This is a good saw
Posted March 27, 2014
I have had this saw for 3 years and have used it on red oak, white oak, walnut, maple,wenge,marblewood,and a lot of different exotic woods and all the teeth are still on the blade.If you let the saw do it's job without forcing it the cuts are just fine ripping and crosscutting. The kerf it cuts is wide but it's not a dovetail saw and does a fine job for me I like it very much and would recommend it to anyone I know.

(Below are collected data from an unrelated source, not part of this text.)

O -1.152 7.369 12.907
O 2.28 2.2 13.062
O -0.391 2.253 13.071
O 4.919 2.3 13.116
O 6.784 7.316 13.135
O 4.141 7.395 13.127
O 7.569 2.312 13.164
O 1.512 7.367 13.19
O 0.087 4.76 13.328
O 1.056 -0.319 13.415
O 5.318 4.832 13.355
O 6.319 -0.298 13.595
Hf 3.698 3.695 14.132
Hf 8.994 3.704 14.13
Hf 8.192 8.715 14.095
Hf 2.883 8.786 14.185
Hf 0.175 6.45 14.546
Hf 0.997 1.375 14.588
Hf 6.287 1.453 14.61
Hf 5.484 6.478 14.59
O 9.872 0.347 15.241
O 4.508 0.42 15.24
O 3.728 5.424 15.241
O 9.048 5.416 15.246
O 2.414 2.802 15.586
O 7.728 2.829 15.639
O -1.027 7.844 15.648
O 6.909 7.871 15.625
O -0.219 2.813 15.681
O 5.057 2.856 15.718
O 1.607 7.872 15.658
O 4.25 7.862 15.718
O 1.092 5.405 16.017
O 6.392 5.405 16.047
O 1.899 0.372 16.095
O 7.188 0.403 16.124
Hf 8.952 1.423 16.723
Hf 2.821 6.473 16.729
Hf 8.119 6.475 16.718
Hf 3.635 1.447 16.754
Hf 1.061 3.683 17.148
Hf 6.369 3.684 17.174
Hf 0.238 8.71 17.158
Hf 5.535 8.733 17.17
O 3.657 -0.311 17.828
O 8.962 -0.313 17.823
O 2.806 4.724 17.812
O 8.105 4.74 17.824
O -0.358 2.291 18.198
O 4.936 2.289 18.218
O -1.192 7.341 18.183
O 4.096 7.335 18.216
O 2.28 2.3 18.275
O 7.588 2.295 18.285
O 1.453 7.327 18.287
O 6.75 7.332 18.277
O 0.161 4.735 18.639
O 1.02 -0.324 18.672
O 6.309 -0.328 18.683
O 5.452 4.738 18.657
Hf 3.713 3.694 19.32
Hf 9.01 3.685 19.309
Hf 2.873 8.725 19.319
Hf 8.176 8.725 19.312
Hf 1.001 1.415 19.746
Hf 5.453 6.478 19.746
Hf 6.303 1.421 19.752
Hf 0.167 6.46 19.753
O 4.558 0.37 20.42
O 9.853 0.374 20.407
O 3.709 5.425 20.41
O 9.007 5.427 20.397
O 2.434 2.804 20.792
O 7.726 2.817 20.78
O 1.589 7.86 20.793
O 6.881 7.869 20.783
O -0.217 2.816 20.857
O 5.076 2.814 20.861
O -1.056 7.854 20.865
O 4.232 7.851 20.892
O 7.209 0.374 21.25
O 1.073 5.409 21.239
O 6.357 5.427 21.235
O 1.904 0.376 21.259
Hf 3.649 1.413 21.902
Hf 8.947 1.43 21.898
Hf 2.804 6.471 21.918
Hf 8.095 6.478 21.892
Hf 1.073 3.657 22.331
Hf 6.358 3.687 22.316
Hf 0.231 8.716 22.337
Hf 5.512 8.724 22.345
O 3.642 -0.314 23.028
O 8.943 -0.303 23.017
O 2.808 4.723 22.997
O 8.098 4.737 22.963
O -0.345 2.267 23.368
O 4.927 2.284 23.363
O 7.58 2.291 23.412
O -1.21 7.345 23.381
O 1.436 7.326 23.429
O 4.074 7.336 23.425
O 6.726 7.331 23.434
O 2.291 2.279 23.478
O 6.263 -0.313 23.811
O 0.16 4.727 23.797
O 5.447 4.722 23.824
O 1.033 -0.323 23.858
Hf 9.005 3.692 24.446
Hf 3.703 3.67 24.48
Hf 8.185 8.743 24.47
Hf 2.87 8.754 24.523
Hf 6.27 1.441 24.891
Hf 0.164 6.434 24.903
Hf 5.454 6.447 24.927
Hf 1.033 1.388 24.978
O 3.733 5.354 25.628
O 9.006 5.421 25.564
O 9.954 0.309 25.686
O 4.598 0.364 25.685
O 7.68 2.87 25.878
O 1.593 7.798 25.917
O 6.926 7.864 25.907
O -0.267 2.803 25.958
O 5.081 2.814 26.003
O 2.37 2.872 25.993
O -1.025 7.845 26.087
O 7.289 0.329 26.244
O 4.245 7.77 26.172
O 1.032 5.394 26.42
O 6.397 5.471 26.41
O 2.088 0.355 26.474
Hf 8.872 1.512 27.014
Hf 3.701 1.637 27.146
Hf 2.779 6.356 27.113
Hf 8.154 6.494 27.119
Hf 0.293 8.651 27.429
Hf 5.673 8.754 27.362
Hf 0.911 3.575 27.54
Hf 6.413 3.735 27.5
O 8.073 4.823 28.223
O 7.377 2.171 28.301
O 8.68 -0.093 28.375
O -0.471 2.256 28.446
O 1.955 7.775 28.444
O 2.19 2.292 28.533
O 4.708 3.074 28.491
O 2.139 4.917 28.514
O 6.792 7.376 28.475
O 4.162 0.432 28.704
O -0.908 7.198 28.654
O 4.198 6.048 28.82
O 1.04 -0.284 28.911
O 4.498 8.733 29.033
Mo 9.876 0.346 30.064
Mo 2.631 9.009 30.148
Mo 4.816 1.717 30.233
Mo 2.13 3.666 30.214
Mo 4.998 4.444 30.152
Mo 2.45 6.323 30.154
Mo 5.368 7.051 30.165
Mo 7.635 4.894 30.25

Relaxed surfaces of Ta2N3 (Pnma)

Miller indices refer to the conventional cell with roughly a = 8.2 Å, b = 3.0 Å, c = 8.1 Å. A slab's termination, or an adsorbate's site, needn't be the most stable one. Unless it was free, the lattice is the bulk crystal's, which may come from another functional.

A (101) slab with C added as an adsorbate (CN48Ta32), relaxed in RPBE with the first 56 atoms held:
81
Lattice="6.0212 0 0 0 11.6652 0 0 0 26.3301" pbc="T T F"
N 2.258 0.62 6.391
N 5.269 0.62 6.391
N 0.753 9.558 6.691
N 3.763 9.558 6.691
N 2.258 3.385 7.097
N 5.269 3.385 7.097
Ta 0.753 1.812 7.354
Ta 3.763 1.812 7.354
N 2.258 6.232 7.607
N 5.269 6.232 7.607
Ta 0.753 7.776 7.61
Ta 3.763 7.776 7.61
Ta 2.258 10.663 7.585
Ta 5.269 10.663 7.585
Ta 0.753 4.617 8.039
Ta 3.763 4.617 8.039
N 2.258 0.925 8.693
N 5.269 0.925 8.693
N 2.258 8.531 8.824
N 5.269 8.531 8.824
N 0.753 10.633 9.306
N 3.763 10.633 9.306
N 0.753 2.956 9.401
N 3.763 2.956 9.401
N 0.753 5.326 10.072
N 3.763 5.326 10.072
Ta 2.258 6.857 10.1
Ta 5.269 6.857 10.1
Ta 0.753 0.87 10.25
Ta 3.763 0.87 10.25
Ta 2.258 3.858 10.632
Ta 5.269 3.858 10.632
Ta 2.258 9.752 10.678
Ta 5.269 9.752 10.678
N 0.753 8.166 10.992
N 3.763 8.166 10.992
N 2.258 1.831 11.484
N 5.269 1.831 11.484
N 0.753 11.025 11.649
N 3.763 11.025 11.649
N 2.258 6.376 12.182
N 5.269 6.376 12.182
N 0.753 3.905 12.346
N 3.763 3.905 12.346
N 2.258 9.235 12.838
N 5.269 9.235 12.838
Ta 0.753 1.878 13.198
Ta 3.763 1.878 13.198
Ta 0.753 7.648 13.152
Ta 3.763 7.648 13.152
Ta 2.258 4.865 13.58
Ta 5.269 4.865 13.58
Ta 0.753 10.544 13.731
Ta 3.763 10.544 13.731
N 2.258 0.41 13.758
N 5.269 0.41 13.758
N 2.274 2.798 14.424
N 5.253 2.798 14.424
N 2.282 6.77 14.525
N 5.245 6.77 14.525
N 0.753 8.859 15.011
N 0.753 4.764 15.115
N 3.763 4.839 15.162
N 3.763 8.84 15.164
Ta 2.268 1.164 15.771
Ta 5.259 1.164 15.771
Ta 0.753 6.595 16.137
N 0.753 11.274 16.061
Ta 3.763 6.707 16.185
N 3.763 11.23 16.228
Ta 2.198 9.746 16.25
Ta 5.328 9.746 16.25
Ta 2.263 3.943 16.502
Ta 5.264 3.943 16.502
N 0.753 2.356 16.732
N 3.763 2.39 16.767
N 1.988 7.882 17.376
N 5.538 7.882 17.376
N 0.753 5.083 17.456
N 3.763 5.18 17.46
C 0.753 8.492 17.567

A (101) slab with C added as an adsorbate (CN48Ta32), relaxed in RPBE with the first 56 atoms held:
81
Lattice="6.0212 0 0 0 11.6652 0 0 0 26.3301" pbc="T T F"
N 2.258 0.62 6.391
N 5.269 0.62 6.391
N 0.753 9.558 6.691
N 3.763 9.558 6.691
N 2.258 3.385 7.097
N 5.269 3.385 7.097
Ta 0.753 1.812 7.354
Ta 3.763 1.812 7.354
N 2.258 6.232 7.607
N 5.269 6.232 7.607
Ta 0.753 7.776 7.61
Ta 3.763 7.776 7.61
Ta 2.258 10.663 7.585
Ta 5.269 10.663 7.585
Ta 0.753 4.617 8.039
Ta 3.763 4.617 8.039
N 2.258 0.925 8.693
N 5.269 0.925 8.693
N 2.258 8.531 8.824
N 5.269 8.531 8.824
N 0.753 10.633 9.306
N 3.763 10.633 9.306
N 0.753 2.956 9.401
N 3.763 2.956 9.401
N 0.753 5.326 10.072
N 3.763 5.326 10.072
Ta 2.258 6.857 10.1
Ta 5.269 6.857 10.1
Ta 0.753 0.87 10.25
Ta 3.763 0.87 10.25
Ta 2.258 3.858 10.632
Ta 5.269 3.858 10.632
Ta 2.258 9.752 10.678
Ta 5.269 9.752 10.678
N 0.753 8.166 10.992
N 3.763 8.166 10.992
N 2.258 1.831 11.484
N 5.269 1.831 11.484
N 0.753 11.025 11.649
N 3.763 11.025 11.649
N 2.258 6.376 12.182
N 5.269 6.376 12.182
N 0.753 3.905 12.346
N 3.763 3.905 12.346
N 2.258 9.235 12.838
N 5.269 9.235 12.838
Ta 0.753 1.878 13.198
Ta 3.763 1.878 13.198
Ta 0.753 7.648 13.152
Ta 3.763 7.648 13.152
Ta 2.258 4.865 13.58
Ta 5.269 4.865 13.58
Ta 0.753 10.544 13.731
Ta 3.763 10.544 13.731
N 2.258 0.41 13.758
N 5.269 0.41 13.758
N 2.258 2.794 14.43
N 5.269 2.816 14.452
N 2.258 6.771 14.506
N 5.269 6.794 14.489
N 0.751 8.813 15.072
N 3.765 8.813 15.072
N 0.736 4.89 15.325
N 3.78 4.89 15.325
Ta 2.258 1.092 15.77
Ta 5.269 1.136 15.781
Ta 0.708 6.892 16.148
Ta 3.808 6.892 16.148
Ta 2.258 9.647 16.243
Ta 5.269 9.676 16.226
N 0.751 11.189 16.209
N 3.764 11.189 16.209
Ta 2.258 3.776 16.333
Ta 5.269 3.925 16.466
N 0.73 2.36 16.728
N 3.786 2.36 16.728
N 2.258 7.835 17.159
N 5.269 7.897 17.201
N 1.019 5.071 17.978
N 3.497 5.071 17.978
C 2.258 5.14 18.173

A (013) slab with C added as an adsorbate (CN48Ta32), relaxed in RPBE with the first 40 atoms held:
81
Lattice="8.2622 0 0 0 12.2224 0 0 0 21.9341" pbc="T T F"
N 1.478 0.461 5.566
N 2.653 6.572 5.566
Ta 2.645 1.827 6.346
N 3.788 3.569 6.298
Ta 1.486 7.939 6.346
N 0.343 9.68 6.298
Ta 4.206 5.712 6.387
Ta 8.187 11.823 6.387
N 7.161 1.474 6.497
N 5.233 7.585 6.497
N 6.096 4.76 6.741
N 6.297 10.871 6.741
N 1.1 3.352 6.837
N 3.031 9.463 6.837
N 4.382 0.889 6.879
N 8.011 7 6.879
Ta 5.684 2.626 7.176
Ta 8.062 4.919 7.168
Ta 6.709 8.738 7.176
Ta 4.332 11.03 7.168
Ta 0.183 1.908 8.235
Ta 3.949 8.019 8.235
N 2.312 1.757 8.339
N 1.819 7.868 8.339
Ta 2.536 3.886 8.357
N 3.75 5.75 8.359
Ta 1.595 9.997 8.357
N 0.381 11.861 8.359
N 7.247 3.64 8.574
N 5.146 9.751 8.574
N 1.035 5.341 8.846
N 3.096 11.452 8.846
N 6.466 1.103 8.975
N 4.557 3.19 8.984
N 5.927 7.214 8.975
N 7.836 9.301 8.984
Ta 4.307 1.019 9.108
Ta 5.73 5.021 9.147
Ta 8.086 7.13 9.108
Ta 6.664 11.132 9.147
Ta 0.167 3.994 10.325
Ta 2.527 6.041 10.282
Ta 3.95 10.11 10.314
Ta 1.598 12.202 10.272
N 3.736 7.911 10.429
N 0.42 1.82 10.46
N 2.33 3.892 10.488
N 1.812 10.024 10.519
N 7.25 5.808 10.641
N 5.176 11.855 10.589
N 3.094 1.383 10.841
N 1.072 7.467 10.899
N 4.546 5.358 11.031
Ta 6.672 1.15 11.077
N 6.456 3.252 11.073
Ta 5.756 7.225 11.075
Ta 8.167 9.216 11.065
N 7.893 11.491 11.096
Ta 4.33 3.111 11.17
N 5.998 9.326 11.163
Ta 3.99 0.168 12.193
Ta 1.596 2.441 12.25
Ta 2.687 8.362 12.189
Ta 0.32 6.113 12.338
N 0.264 4.077 12.57
N 3.833 10.247 12.595
N 1.955 0.244 12.684
N 5.242 1.661 12.694
N 2.256 6.327 12.734
N 3.056 3.532 12.989
Ta 4.162 5.273 13.045
N 4.562 7.57 13.038
N 7.489 7.916 12.97
Ta 5.497 9.311 13.049
Ta 0.132 11.795 13.012
Ta 6.633 3.224 13.086
N 1.073 9.456 13.127
N 7.84 1.435 13.207
C 8.061 9.099 13.452
N 7.23 10.142 13.924
N 5.744 4.709 14.005

A (013) slab with C added as an adsorbate (CN48Ta32), relaxed in RPBE with the first 40 atoms held:
81
Lattice="8.2622 0 0 0 12.2224 0 0 0 21.9341" pbc="T T F"
N 1.478 0.461 5.566
N 2.653 6.572 5.566
Ta 2.645 1.827 6.346
N 3.788 3.569 6.298
Ta 1.486 7.939 6.346
N 0.343 9.68 6.298
Ta 4.206 5.712 6.387
Ta 8.187 11.823 6.387
N 7.161 1.474 6.497
N 5.233 7.585 6.497
N 6.096 4.76 6.741
N 6.297 10.871 6.741
N 1.1 3.352 6.837
N 3.031 9.463 6.837
N 4.382 0.889 6.879
N 8.011 7 6.879
Ta 5.684 2.626 7.176
Ta 8.062 4.919 7.168
Ta 6.709 8.738 7.176
Ta 4.332 11.03 7.168
Ta 0.183 1.908 8.235
Ta 3.949 8.019 8.235
N 2.312 1.757 8.339
N 1.819 7.868 8.339
Ta 2.536 3.886 8.357
N 3.75 5.75 8.359
Ta 1.595 9.997 8.357
N 0.381 11.861 8.359
N 7.247 3.64 8.574
N 5.146 9.751 8.574
N 1.035 5.341 8.846
N 3.096 11.452 8.846
N 6.466 1.103 8.975
N 4.557 3.19 8.984
N 5.927 7.214 8.975
N 7.836 9.301 8.984
Ta 4.307 1.019 9.108
Ta 5.73 5.021 9.147
Ta 8.086 7.13 9.108
Ta 6.664 11.132 9.147
Ta 1.601 0.004 10.28
Ta 0.174 4.003 10.33
Ta 2.531 6.021 10.335
Ta 3.931 10.104 10.343
N 0.43 1.829 10.448
N 2.337 3.88 10.48
N 3.73 7.918 10.467
N 1.769 10.07 10.49
N 7.266 5.818 10.648
N 5.153 11.882 10.584
N 3.115 1.367 10.865
N 1.062 7.489 10.852
N 4.6 5.355 11.016
Ta 6.659 1.157 11.054
N 6.472 3.263 11.056
Ta 5.765 7.253 11.083
Ta 8.132 9.258 11.089
N 5.983 9.366 11.119
N 7.873 11.516 11.057
Ta 4.345 3.099 11.17
Ta 1.611 2.415 12.248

If you have read about Z-saws,...
Posted August 29, 2011
If you have read about Z-saws, then you already know about their strict quality-control. Every tooth is precisely CNC sharpened to exacting tolerances less than .001" and then hardened to Rockwell C68 and higher by magnetic induction. The great advantage is these saws are incredibly sharp and stay that way for a long time. Unlike hand-made saws, these are less expensive, so you get 95% of handmade-saw's quality for half or a third the price. A disadvantage of these saws is that the blades cannot be re-sharpened. Luckily, you can replace just the blade without replacing the whole saw, and a new blade costs the same as most competent re-sharpening services charge. The "universal" tooth design is supposed to be a hybrid of cross-cut and rip-cut teeth. My only complaint about this saw: it does not do rip cuts very fast. It DOES make rips cuts very smoothly. That may be preferable for those who want to make fine dovetails, but are not concerned with speed. So, here are the facts: it cuts beautifully straight, is easy to control and makes very smooth cuts either cross-grain or rip cuts with the grain. The only problem, and it is a small one, is that rip cuts are a trifle slower than a well-sharpened western style dovetail saw with rip-teeth. If you ever use a true rip-tooth japanese saw, you will see how incredibly FAST and smooth they cut. Because this is a hybrid "universal" tooth design, it sacrifices a little ripping speed. It still cuts very fast across the grain though! I use a saw just like this to cut fret-slots across the grain in the hardest ebony fingerboards. It crosscuts So fast, i have to use a depth-stop to insure it doesn't go to far. One or two light strokes does the job. Remember, these teeth have very little "set" so you can't "steer" a cut. You have to concentrate and hold it straight. After that, it's easy. The saw does all the work. No force is required. Just let it cut. If you are looking to enter a speed contest this is not the tool you want. But for anyone else who needs a great saw at a reasonable price, this a fine tool and a terrific bargain. Try one. I bet you'll use it more than any other saw you ever find that costs less than one-hundred dollars. The only saws I know that cut faster cost well over one hundred dollars, sometimes two-hundred or more. They don't cut any better, just faster in rip-cuts.
The set on this saw is...
Posted January 8, 2012
The set on this saw is very wide. As a result it's poor at ripping. Its also poor at crosscutting, leaves a very wide kerf and the sides of the cut are much rougher than they should be. I'm sorry I bought it. It didn't live up to the hype.